Paul Knight: “When mixing, I like to turn my monitors down so I can barely hear them, Any thing to loud will be very apparent. Also if you have one to hand, put a vacuum cleaner on and listen to a mix at the same time!”

Don Das: “No matter how hard people try to destroy you. Stay strong. Build faith in what you’re doing. No one needs to like it. Only you do.”

Lloyd Wright: “Go with it, if you go in knowing everything about the track it will never sound as good as if you just go with the unexpected!”

Patrick Corballis: “Buy it once and buy it right. Having racks full of behringer and old synths might look cool, but targeting specific items and saving for them is well worth the effort. Took me three years to get rid of the derelict rack gear I had collected and replace it with 1176s, 1073s, 160x’s, LA2A off an RME and ISA828 combo … I should have started there with a plan instead of buying lots of indiscriminate items when I was younger.”

Kevin Dodd: “Apply digital effects in the right order, and in the proper amounts. When recording instruments, don’t add any compression to individual tracks, until you do a rough mix, using some light compression on your mix bus.

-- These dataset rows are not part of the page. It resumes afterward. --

Predictions of a model fitted to DFT for possibly hypothetical materials

Formula, Functional, Remark, Electron barrier [eV]
P-31m Ta2N(10-10) on R3m Sb2TeSe2(0001), ML-r²SCAN+rVV10 with HSE06 band edges, this method failed a lab check, -0.10
cubic Li₂Se(110) covered by tetragonal Mo₅Si₃(110), ML-r²SCAN+rVV10 with HSE06 band edges, this method failed a lab check, 1.13
orthorhombic Rb₂ZnCl₄(011) covered by hexagonal MoP(101̄0), ML-r²SCAN+rVV10 with HSE06 band edges, this method failed a lab check, 3.24
4H SiC(0001)A covered by hexagonal Zr₂InN(0001), ML-r²SCAN+rVV10 with HSE06 band edges, this method failed a lab check, 1.64
Fm-3m NbN(100) on P21/m HfSe3(001), ML-r²SCAN+rVV10 with HSE06 band edges, this method failed a lab check, 0.24
"orthorhombic ZrO₂(110) covered by TaN(101̄0) (P6̄m2), coincidence cell 3", ML-r²SCAN+rVV10 with HSE06 band edges, this method failed a lab check, 2.07
Pnma Ir2Si(001) on Pm-3m KMgH3(110), ML-r²SCAN+rVV10 with HSE06 band edges, this method failed a lab check, 0.95
rhombohedral KLaO₂(101̄4) covered by cubic Fe(110), ML-r²SCAN+rVV10 with HSE06 band edges, this method failed a lab check, 1.93
orthorhombic Zn₂SnO₄(100) [spinel (110)] covered by cubic VRh₃(110), ML-r²SCAN+rVV10 with HSE06 band edges, this method failed a lab check, 0.15
P-6m2 WN(10-12) on Pca21 HfO2(110), ML-r²SCAN+rVV10 with HSE06 band edges, this method failed a lab check, 1.92
orthorhombic Ag₃PS₄(010) covered by hexagonal Nb₂GaC(0001), ML-r²SCAN+rVV10 with HSE06 band edges, this method failed a lab check, 1.39
cubic NaH(100) covered by cubic Mo₃Al₂C(110), ML-r²SCAN+rVV10 with HSE06 band edges, this method failed a lab check, 1.61
P21/m ZrTe3(001) on P-4m2 Ga2AsP(001) [zincblende (100)], ML-r²SCAN+rVV10 with HSE06 band edges, this method failed a lab check, 1.83
Fm-3m Ag(111) on P4/ncc Sr3SiO5(110), ML-r²SCAN+rVV10 with HSE06 band edges, this method failed a lab check, 3.56
orthorhombic PdF₄(010) covered by tetragonal NbGa₃(001), ML-r²SCAN+rVV10 with HSE06 band edges, this method failed a lab check, 0.79
rhombohedral CuFeO₂(011̄2) covered by cubic TiN(100), ML-r²SCAN+rVV10 with HSE06 band edges, this method failed a lab check, 0.65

According to ML-DFT-r2SCAN, Mg2C [P4/mmm] has an interband part of Im ε(ω) at a photon energy of 2 eV of 8.
According to ML-DFT-r2SCAN, the actinium sodium platinum oxide Ac2NaPtO6 [#225] has an interband part of Im ε(ω) at a photon energy of 2 eV of 0.44.
According to ML-DFT-r2SCAN, Si1 Sn1 Tb1 [#189] has an interband part of Im ε(ω) at a photon energy of 2 eV of 25.
According to ML-r2SCAN+rVV10, Ge5 S1 Se4 [#139] has an interband part of Im ε(ω) at a photon energy of 2 eV of 52.
According to ML-DFT-r2SCAN, the yttrium palladium germanide Y2PdGe2 [#12] has an interband part of Im ε(ω) at a photon energy of 2 eV of 16.
According to ML-DFT-r2SCAN, Sr5Ir19P12 [P-62m] has an interband part of Im ε(ω) at a photon energy of 2 eV of 17.
At the ML-DFT-r2SCAN level, Ta4VRh intermetallic [#123] shows an interband part of Im ε(ω) at a photon energy of 2 eV of 24.
At the ML-DFT-r2SCAN level, CaAu2Pt2In intermetallic [#164] shows an interband part of Im ε(ω) at a photon energy of 2 eV of 13.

Then, add only enough to each track, to make them sit right, within the mix.”

Pops Mason: “Fix it in tracking not in the mix. If it sounds bad or wrong when tracking, it will still be wrong and bad in the mix, no matter how much you tweak”

Cisab Nitram: “The vast majority of tips are things should occur to you if you do any exploration. Get to know your gear play around have fun discover stuff. Do whatever feels good.”